Former prime minister and possible UN climate talks president Laurent Fabius says oil and gas subsides must be cut
By Ed King
Fossil fuel subsidies must be scrapped to avert dangerous levels of global warming, according to the French official tasked with leading UN negotiations next year in Paris.
Speaking on Saturday at an economic meeting in Aix-en-Provence, Foreign Minister Laurent Fabius said local and national governments needed to “stop fossil fuel subsidies”.
“Beyond these 2 degrees, we will undergo climate chaos and no one, no individual, no company, no nation, no town will be spared,” he said.
According to the International Energy Agency, fossil fuel subsidies totalled US$544 billion while investment in renewables was $101bn.

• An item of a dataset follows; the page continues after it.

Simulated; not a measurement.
{"formula": "Sc4Ir3Zn", "space_group": "R-3m", "property": "orbital make-up of the electronic states", "method": {"name": "r²SCAN, with Löwdin's projections of the states", "program": "our DFT code", "known_error": "In our tests on 61 crystals, our DFT code and VASP agreed within 0.05 eV on a centre and 1 point on a share nine times in ten, but another choice of orbitals often changes a share by 10 to 60% of itself, and typically moves a centre by 0.1 eV, or by 0.3 for an early metal's d and 0.7 for a metal's p."}, "notes": ["Our DFT code projects the states on free atoms' orbitals, made orthogonal by Löwdin's method, and our own script averages over energy, so counts and shares are approximate.", "A shell's centre is the mean energy of the middle 80% of its filled states, over all its element's atoms, and its marks are the means around their 10% and 90% points. Its count includes its share of the bonds, so a formally empty shell has one too.", "In our tests against measurement (in arXiv:1505.05245 and arXiv:2007.11150), r²SCAN put the d states of Zn and Cd 1.6 to 3.2 eV too high.", "Energies are from the Fermi level, and states are counted down to −12 eV, or −17 for Sc 3d and Zn 3d. A shell may have gaps between its marks, so its centre is a mean and needn't be a level. Weight in a distant band can pull a mark far out, and the centre too.", "Densities of states are of both spins, and are converged to about 5%, except beside narrow peaks and in dips. Those at the Fermi level are averaged over about 0.1 eV, so beside a steep edge they take in its tail.", "The d shell of Sc is wide enough to take in part of the neighbours' states, so its weight in the filled states and at the Fermi level can be too high.", "These states are calculated without spin–orbit coupling, which would split Ir 5d."], "caution": "Some of these results are doubtful; see the notes after them.", "structure": {"cell": {"a": 4.565, "c": 22.512}, "sites": [["Sc", "6c", 0, 0, 0.1231], ["Sc", "6c", 0, 0, 0.3735], ["Ir", "3a", 0, 0, 0], ["Ir", "6c", 0, 0, 0.2489], ["Zn", "3b", 0, 0, 0.5]], "relaxed_in": "r²SCAN", "starting_structure": "a guess, made by putting other elements into another crystal's structure, and relaxing or resizing it with learned potentials"}, "values": {"filled_shells": {"Sc 3d": {"electrons_per_atom": 1.9, "centre_eV": -2.56, "lower_mark_eV": -4.7, "upper_mark_eV": -0.5}, "Ir 5d": {"electrons_per_atom": 8.1, "centre_eV": -2.91, "lower_mark_eV": -4.2, "upper_mark_eV": -1.7}, "Zn 3d": {"electrons_per_atom": 9.9, "centre_eV": -7.53, "lower_mark_eV": -7.6, "upper_mark_eV": -7.5}}, "states_at_the_fermi_level_per_eV_per_atom": 0.32, "mean_states_per_eV_per_atom_in_ranges_from_the_fermi_level": {"−1.5 to 0 eV": 0.42, "−0.3 to 0 eV": 0.44, "0 to 0.3 eV": 0.29, "0 to 1.5 eV": 0.56}, "shares_at_the_fermi_level_percent": {"Sc 3d": 41, "Ir 5d": 19, "the rest": 40}, "states_at_the_fermi_level_per_eV_per_atom_of_its_element": {"Sc 3d": 0.27, "Ir 5d": 0.16, "Zn 3d": 0.01}}, "ground_state": {"method": "r²SCAN", "program": "our DFT code", "energy_above_hull_meV_per_atom": 0, "magnetic_order": "none"}, "notes_on_the_results": {"notes": ["Within 1.5 eV of the Fermi level the density of states, per eV and atom and averaged over about 0.1 eV, is highest (1.05) at +1.45 eV. Within 1.5 eV of the Fermi level it is lowest (0.27) at +0.40 eV.", "The rest of the states lies in shells that aren't named, such as most elements' outer s, or in no orbital, as between the atoms. At the Fermi level it is so large that the named shells are a poor description. Most metals' empty p shells aren't projected on, so their neighbours' counts and shares take in part of that weight.", "The remaining notes are on the crystal's structure and ground state.", "Learned potentials relaxed some other structures of this formula and put them higher, and DFT didn't calculate them, so one may still be lower."]}, "run_times": {"this_property": ["Our DFT code, r²SCAN single point with density of states (8 atoms, 9×9×9 k-mesh, 17×17×17 k-mesh for the density of states): 24 s on 16 vCPUs (AMD EPYC)."]}}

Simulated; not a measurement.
{"formula": "Mn3SnCl8", "space_group": "R-3m", "property": "refractive index and optical absorption", "method": {"name": "r²SCAN+U+rVV10 by independent particles, moved to HSE06's gap, without excitons, local fields, phonons or spin–orbit coupling", "program": "dft", "known_error": "We have no test on magnets, and in our tests on 54 other crystals with direct gaps over 1.2 eV, it missed the refractive index measured below the gap by 3% on average."}, "notes": ["In a magnet one shift for all transitions is crude, and those within an ion's own shell, which colour many such crystals, are missing. Local fields would lower the index and the absorption most for light polarised perpendicular to its layers. In our tests on four layered semiconductors, that index less the one within the layers was 0.2 to 0.6 too high, so a large birefringence may be half the real one, and a small one many times too small or of the wrong sign.", "The onsets share the error of HSE06's gap. We have no test on such magnets, and in our tests on 44 magnetic insulators of 3d metals HSE06 missed the measured gap by 0.7 eV on average.", "The remaining notes are on the crystal's structure and ground state.", "In our tests on five chlorides and bromides, the gap in r²SCAN with a U was up to 1.5 eV too narrow.", "r²SCAN+U+rVV10 can choose the wrong magnetic order, or give one to a crystal that really has none."], "caution": "The crystal's structure or ground state is in some doubt; see the notes after the results.", "values": {"refractive_index_at_long_wavelengths": 1.92, "electronic_permittivity": 3.67, "refractive_index_at_589_nm": 1.97, "refractive_index_at_589_nm_by_polarisation": {"across c": 2.0, "along c": 1.91}, "birefringence_at_long_wavelengths": 0.083, "birefringence_at_589_nm": 0.091, "abbe_number": 25, "onset_of_direct_absorption_at_1_per_μm_eV": 4.35, "onset_above_band_gap_eV": 0.36, "onset_of_direct_absorption_at_10_per_μm_eV": 4.56, "direct_absorption_at_589_nm_per_μm": 0, "efficiency_of_an_ideal_solar_cell_0.5_μm_thick_by_direct_absorption_percent": 0.0}, "structure": {"cell": {"a": 7.689, "c": 17.307}, "sites": [["Mn", "9d", 0.5, 0, 0.5], ["Sn", "3b", 0, 0, 0.5], ["Cl", "6c", 0, 0, 0.2467], ["Cl", "18h", 0.1521, 0.8479, 0.0856]], "relaxed_in": "r²SCAN+U+rVV10 (U = 1.7 eV on Mn)", "starting_structure": "a calculated one from the Alexandria database"}, "ground_state": {"method": "r²SCAN+U+rVV10", "program": "dft", "energy_above_hull_meV_per_atom": 47, "magnetic_order": "antiferromagnetic", "kind_of_order_is_decided_in_this_method": false}, "notes_on_the_results": {"notes": ["Every transition is moved up by 0.68 eV, which makes the least direct gap 4.11 eV, as in HSE06. The band gap in HSE06 is 3.99 eV, and without phonons nothing is absorbed between the two.", "The transition across r²SCAN+U+rVV10's least direct gap is forbidden or nearly so: its Kane energy 2|p|²/m is under 0.01 eV. The first transition at that point whose mean Kane energy is 1 eV or more lies 1.18 eV higher.", "Some polarisation reaches 1 per μm at 4.35 eV, and at 4.45 eV all of them do, a spread of 0.10 eV. By axis, it is first reached at 4.35 eV across c and 4.45 eV along c.", "Up to 11 eV, the mean ε₂, smoothed by 0.1 eV, has peaks of 1.9 at 4.8 eV, 3.4 at 5.5 eV, 5.2 at 7.4 eV and 4.3 at 8.6 eV.", "The remaining notes are on the crystal's structure and ground state.", "The crystal's relaxation began in space group C2/m with 12 atoms in the primitive cell, and ended within 0.03 Å of the higher symmetry of space group R-3m.", "The magnetic order is undecided, since the lowest states are too close to rank with confidence.", "The gap depends on the order: in r²SCAN+U+rVV10 and on the same k-points, another state, with a net moment of 15.0 μB per formula unit, has a gap that is 0.10 eV narrower."]}, "run_times": {"this_property": ["HSE06 single point with band energies (24 atoms, 15 k-points, bands at 7 k-points, spin-polarised): 2.7 min on 16 vCPUs (Intel Xeon).", "r²SCAN+U+rVV10 single point with independent-particle optics (24 atoms, 72 k-points, 36-point k-mesh for the optics, 253 bands, k·p interpolation between the k-points, spin-polarised): 2.5 min on 16 vCPUs (Intel Xeon).", "r²SCAN+U+rVV10 single point with independent-particle optics (24 atoms, 72 k-points, 1 k-point for the optics, 78 empty bands, spin-polarised): 62 s on 16 vCPUs (Intel Xeon).", "Together these used 99 vCPU-minutes."]}}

France will host the 21st UN climate conference in 2015, where countries are scheduled to sign off a global climate deal aimed at limiting warming to below 2C, a level deemed dangerous by scientists.
The Natural Resources Defense Council, a US NGO, says the elimination of subsidies could reduce global carbon dioxide emissions 6% by 2020.

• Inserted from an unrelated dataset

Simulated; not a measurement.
{"formula": "NdP3O9", "space_group": "C222_1", "property": "surface energy and band edges", "of": {"face": "(0 0 1)", "terminations": ["O, with 2 O (out of PO3) at 0.93 Å, NdP at 1.23 Å, PO2 (out of PO3) at 1.55 Å and O at 2.45 Å beneath it as cut", "O (out of PO3), with PO (out of PO3) at 0.59 Å, O at 2.10 Å, O at 2.71 Å, PO3 at 3.63 Å, NdP at 3.93 Å, PO3 at 4.24 Å and O at 5.16 Å beneath it as cut"]}, "method": {"name": "r²SCAN on a slab", "program": "our DFT code"}, "notes": ["The cut isn't flat, but goes round some atoms.", "The cut breaks 8.3 Nd–O (2.38 to 2.46 Å) and 2.1 P–O (1.61 Å) bonds per nm², for the two new faces together.", "The slab's two sides differ, so its energy and stress are their means, and any pair of numbers is in the order of the terminations.", "The slab is bare and stoichiometric. A learned potential (PET-OMat) chose its cut and starting positions, from which r²SCAN relaxed it, with its middle held.", "The remaining notes are on the crystal's structure and ground state.", "Nd is calculated as trivalent, with its 4f electrons held in the core, so their moment and levels are left out. Its PAW file is pslibrary's, regenerated with an added f projector that was set by agreement with VASP.", "The gap in r²SCAN is usually too narrow, but the 4f levels that are left out, above all Pr's and Tb's, can really lie inside a wide gap, and make the real one narrower still."], "caution": "Some of these results are doubtful; see the notes after them.", "structure": {"cell": {"a": 8.556, "b": 11.214, "c": 7.319}, "sites": [["Nd", "4a", 0.1235, 0, 0], ["P", "4a", 0.7485, 0, 0], ["P", "8c", 0.01, 0.3254, 0.4535], ["O", "4b", 0, 0.3763, 0.25], ["O", "8c", 0.0202, 0.1957, 0.0404], ["O", "8c", 0.1384, 0.3911, 0.9564], ["O", "8c", 0.1531, 0.02, 0.6677], ["O", "8c", 0.1546, 0.3732, 0.5374]], "relaxed_in": "r²SCAN", "starting_structure": "a measured one from the Crystallography Open Database", "slab": {"atoms": 52, "thickness_A": 14.6, "surface_cell": {"a": 7.05, "b": 7.05, "gamma": 105.3}}}, "values": {"mean_surface_energy_J_per_m2": null, "ionisation_energy_eV": null, "electron_affinity_eV": null}, "ground_state": {"method": "r²SCAN", "program": "our DFT code", "energy_above_hull_meV_per_atom": 0, "magnetic_order_without_4f_moments": "none"}, "notes_on_the_results": {"notes": ["More than 3.5 Å below the face, neighbouring atoms move 1.0 Å against each other as the slab relaxes, so it may no longer be a piece of this crystal. So its figures are unreliable, and none is given as a value.", "The remaining notes are on the crystal's structure and ground state.", "Learned potentials relaxed some other structures of this formula and put them higher, and DFT didn't calculate them, so one may still be lower."], "on_the_method": {"known_error": "None applies, since it gives no value."}}, "run_times": {"this_property": ["The learned potential PET-OMat, first guess at the structure, which DFT may not use (26 atoms): 15 s on 4 vCPUs (Intel Xeon).", "The learned potential PET-OMat, screening and relaxations of candidate slabs, 4 runs: from 4.6 min (at most 128 atoms, 1 face) to 13 min (at most 128 atoms, 12 faces) on 16 vCPUs (Intel Xeon), summing to 28 min.", "Our DFT code, r²SCAN relaxation in a fixed cell, 7 runs (cell with vacuum): from 25 s (52 atoms, 9 k-points, 6 steps) to 8.8 min (156 atoms, 6 k-points, 17 steps) on 16 vCPUs, summing to 17 min.", "Our DFT code, r²SCAN single point, 13 runs: from 10 s (52 atoms, 24 k-points) to 8.3 min (156 atoms, 32 k-points, cell with vacuum) on 16 vCPUs, summing to 17 min.", "Our DFT code, r²SCAN single point, 5 runs: from 16 s (26 atoms, 36 k-points) to 39 s (52 atoms, 4 k-points, cell with vacuum) on 4 vCPUs (AMD EPYC), summing to 2.2 min.", "Our DFT code, r²SCAN single point with band energies, 3 runs (cell with vacuum): from 41 s (78 atoms, 9 k-points, bands at 16 k-points) to 4.0 min (156 atoms, 6 k-points, bands at 17 k-points) on 16 vCPUs (AMD EPYC), summing to 5.5 min.", "Our DFT code, r²SCAN single point with band energies (26 atoms, 3×3×3 k-mesh, bands at 1 k-point): 21 s on 4 vCPUs (Intel Xeon).", "Our DFT code, HSE06 single point with band energies (26 atoms, 3×3×3 k-mesh, bands at 3 k-points): 1.7 min on 16 vCPUs (AMD EPYC).", "Our DFT code, HSE06 single point, 3 runs (cell with vacuum): from 9.2 min (52 atoms, 4 k-points) to 40 min (104 atoms, 2 k-points) on 16 vCPUs (AMD EPYC), summing to 59 min.", "Together these used 35 vCPU-hours.", "These runs were for 4 cuts of its faces together."]}}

Support for oil, gas and coal is widespread in developed and developing countries, and is blamed for creating inefficient economies where the true costs of energy are not valued.
Fabius said his own government had to confront subsidies, and called for a “clear and stable framework over time” to start their removal.

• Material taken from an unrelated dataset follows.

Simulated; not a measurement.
{"formula": "Ca2Ti6O11N2", "space_group": "Cm", "property": "effective masses", "method": {"name": "r²SCAN without spin–orbit coupling or phonons, as the bare bands' conductivity masses, averaged over each edge's carriers at 300 K", "program": "The DFT code and BoltzTraP2 26.3.1", "known_error": "We have no test on bands as narrow as its holes', whose masses depend strongly on the functional, and whose real carriers often hop as small polarons, while in our tests the electrons' masses of 12 semiconductors were 8% off HSE06's."}, "notes": ["A carrier's mass is the harmonic mean over directions.", "The distance to the next band is the least at one k-point, among the states within 0.1 eV of the edge.", "Values are capped at 50 mₑ. A heavier mass is only rough, and the interpolation's noise can make it far too light.", "Coordinates of k are in the reciprocal axes of the conventional cell.", "The remaining notes are on the crystal's structure and ground state.", "The gap in r²SCAN is typically 20 to 30% too narrow, by our tests."], "caution": "The crystal's structure or ground state is in some doubt; see the notes after the results.", "values": {"electron_mass_mₑ": 1.9, "electron_masses_by_direction_mₑ": {"along b": 0.92, "along a": 2.1, "normal to the ab plane": "over 50"}, "electron_density_of_states_mass_mₑ": 2.8, "effective_density_of_conduction_states_at_300_K_per_cm3": 1.2e+20, "conduction_bottom_at": "Γ", "distance_to_the_next_conduction_band_eV": 0.35, "hole_mass_mₑ": 17, "hole_masses_by_direction_mₑ": {"along b": 10, "at 24° from [101]": 16, "along [10−1]": "over 50"}, "hole_density_of_states_mass_mₑ": 18, "effective_density_of_valence_states_at_300_K_per_cm3": 1.8e+21, "valence_top_at": "near k = (0, 0.33, 0)", "distance_to_the_next_valence_band_eV": 0.44}, "structure": {"cell": {"a": 14.825, "b": 3.735, "c": 9.498, "beta": 101.16}, "sites": [["Ca", "2a", 0, 0, 0], ["Ca", "2a", 0.0825, 0, 0.5376], ["Ti", "2a", 0.3088, 0, 0.0493], ["Ti", "2a", 0.3665, 0, 0.3762], ["Ti", "2a", 0.4213, 0, 0.6986], ["Ti", "2a", 0.6588, 0, 0.8742], ["Ti", "2a", 0.6915, 0, 0.2405], ["Ti", "2a", 0.7686, 0, 0.555], ["O", "2a", 0.1735, 0, 0.9176], ["O", "2a", 0.2285, 0, 0.2306], ["O", "2a", 0.2845, 0, 0.5771], ["O", "2a", 0.3793, 0, 0.9221], ["O", "2a", 0.4074, 0, 0.2063], ["O", "2a", 0.5326, 0, 0.8315], ["O", "2a", 0.5893, 0, 0.1073], ["O", "2a", 0.6499, 0, 0.4153], ["O", "2a", 0.6758, 0, 0.6935], ["O", "2a", 0.7703, 0, 0.0481], ["O", "2a", 0.8881, 0, 0.706], ["N", "2a", 0.4688, 0, 0.5328], ["N", "2a", 0.8249, 0, 0.3929]], "relaxed_in": "r²SCAN", "starting_structure": "a calculated one from the Materials Project"}, "ground_state": {"method": "r²SCAN", "program": "dft", "energy_above_hull_meV_per_atom": 88, "magnetic_order": "none"}, "notes_on_the_results": {"notes": ["Electrons, whose edge lies at Γ: 0.92 mₑ along b, 2.08 along a and 66 normal to the ab plane, with a harmonic mean of 1.90. Their density-of-states mass, with all bands and valleys, is 2.79 mₑ. At the edge's own wavevector, the next band lies 0.46 eV higher. Among the states within 0.1 eV of the edge, that vertical distance falls to about 0.35 eV.", "Holes, whose edge lies at a point near k = (0, 0.33, 0): 10.1 mₑ along b, 16.3 at 24° from [101] and 80 along [10−1], with a harmonic mean of 17.4. Their density-of-states mass, with all bands and valleys, is 17.6 mₑ. At the edge's own wavevector, the next band lies 0.52 eV lower. Among the states within 0.1 eV of the edge, that vertical distance falls to about 0.44 eV.", "The remaining notes are on the crystal's structure and ground state.", "The crystal's relaxation moved far from the starting structure.", "Another structure of this formula, one from the Materials Project in space group Cm too but with its atoms arranged differently, lies 19 meV per atom below the crystal."]}, "run_times": {"this_property": ["r²SCAN single point with band energies, 5 runs (21 atoms, 36 k-points): from 11 s (bands at 69 k-points) to 60 s (bands at 320 k-points) on 16 vCPUs (Intel Xeon), summing to 3.6 min.", "r²SCAN single point with band energies (21 atoms, 36 k-points, bands at 1 k-point): 20 s on 4 vCPUs (Intel Xeon).", "BoltzTraP2, band interpolation and Boltzmann transport (21 atoms, 4 bands, 554 irreducible k-points): 7 s on 4 vCPUs (AMD EPYC).", "Together these used 59 vCPU-minutes."]}}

Fabius, recently returned from India where he discussed a UN climate deal with new prime minister Narendra Modi, added that sovereign wealth funds and pension funds should consider ditching their fossil fuel investments.
Quoted by news agency RTL, he called for 10% of traditional portfolios to be dedicated to the green economy by 2020, arguing business as usual plans would “destroy more wealth than it creates.”
He added “no individual, no company, no nation, no town will be spared” if the global temperatures increase more than 2C above pre-industrial levels.
The minister also called for a massive transition in investment to support clean energy.
The coming decades needed to see the “€1,000 billion currently invested in energy, up to 80% for fossil fuels and 20% for renewables, to switch gradually” to greener forms of power, he said.